Talib Kweli has returned to his socially conscious roots.
Just last week, the Brooklyn-based MC made news when he dropped Colt 45's sponsorship of his April 20 concert in Lawrence, Kan. The Pabst brand has been criticized for marketing its new fruit-flavored, high-alcohol-content Blast drink to young hip-hop fans.
"To my fans in Lawrence, Kansas, the Granada Theater has partnered with Colt 45 without my knowledge to promote the show," Kweli posted to his Twitter account on April 12. "I will be at the Granada, but Colt 45 is no longer involved in the show promo," he added.
Kweli, who performs at Overture Center April 23, has also turned away from the commercial production influences heard on his 2007 album, Eardrum. With cameos from Kanye West and Justin Timberlake, Eardrum edged Kweli closer to mainstream hip-hop.
That's not how Kweli, 35, began his career. Black Star, his collaboration with Mos Def, helped pioneer socially conscious hip-hop in 1997. The duo released one album together in 1998.

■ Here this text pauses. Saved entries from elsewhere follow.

We ran PBEsol+SOC on intermetallic Co6PdNi (space group Pmm2) and found that its net spin moment is 1.35 Bohr magnetons per atom.

We ran OFR2 on the samarium cobalt boride SmCo3B2 (space group P6/mmm) and found that its net spin moment is 1.00 Bohr magnetons per atom. When it is measured, the saturation moment per atom is 0.03 μB (powder, 4.2 K, magnetization in fields to 5 T).

When Co5Si6 (space group Immm) is calculated with r2SCAN, the net spin moment is 0.29 Bohr magnetons per atom.

When intermetallic PuAl2 (space group Cmmm) is calculated with r2SCAN, the net spin moment is 0.00 Bohr magnetons per atom.

We ran PBEsol+SOC on Ti2Mn2VNiAl2 (space group P-4m2) (remark: doubtful) and found that its net spin moment is 0.27 Bohr magnetons per atom.

We ran r2SCAN on the hafnium niobium vanadium nitride HfNbV2N4 (space group P4/mmm) and found that its net spin moment is 0.49 Bohr magnetons per atom.

When the manganese antimonide Mn3Sb (space group Cmcm) (on the lattice of Mn3As) is calculated with r2SCAN, the net spin moment is 2.65 Bohr magnetons per atom.

When the uranium cobalt silicide UCo2Si2 (space group Fmmm) is calculated with PBEsol+SOC, the net spin moment is 0.00 Bohr magnetons per atom.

With its impressionistic arrangements and dreamy feel, Kweli's fourth solo album, Gutter Rainbows, embraces alternative rap. Psychedelic synth grounds the down-tempo sound of "How You Love Me." Lyrically, the song considers the psychological dimensions of relationships in ways hip-hop songs rarely do.

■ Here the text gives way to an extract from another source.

Computed values

| crystal | symmetry | case | theory | result |
|---|---|---|---|---|
| palladium antimonide (PdSb3) | Im-3, no. 204 | - | PBEsol | density 7.485 g cm⁻³; average nearest-neighbor distance ⟨d_NN⟩ 2.676 Å; cell length a 9.425 Å; average Pd-site bond length (6 nearest neighbors) 2.676 Å |
| wurtzite GaN | P63mc | +1% biaxial strain in the (0001) plane | PET-OMAD-S (machine-learned potential) | strain energy per atom 2.903 meV per atom; average in-plane stress (tensile positive) 3.985 GPa |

The albums shifts into jazz mode on "Wait For You," a rant against superficial art and immediate gratification. "What are you doing with your life?" raps Kweli. "Your time on Earth is sacred. The time you spend at your plantation, is it worth the paper?" Between funky drumbeats, Kweli's vocals form a three-way call-and-response with the trumpets and electric piano.
Collaboration remains key to the power of Kweli's tracks. On Gutter Rainbows, he pairs with critically acclaimed female vocalists Jean Grae and Kendra Ross. Grae's raps frame the urgent melodrama of "Uh Oh," and make it the best song on the CD.
Kweli has already begun work on his next album, which will include tracks recorded while producing Gutter Rainbows. Signaling Kweli's continuing focus on alternative music, the album's working title is Prisoner of Conscious.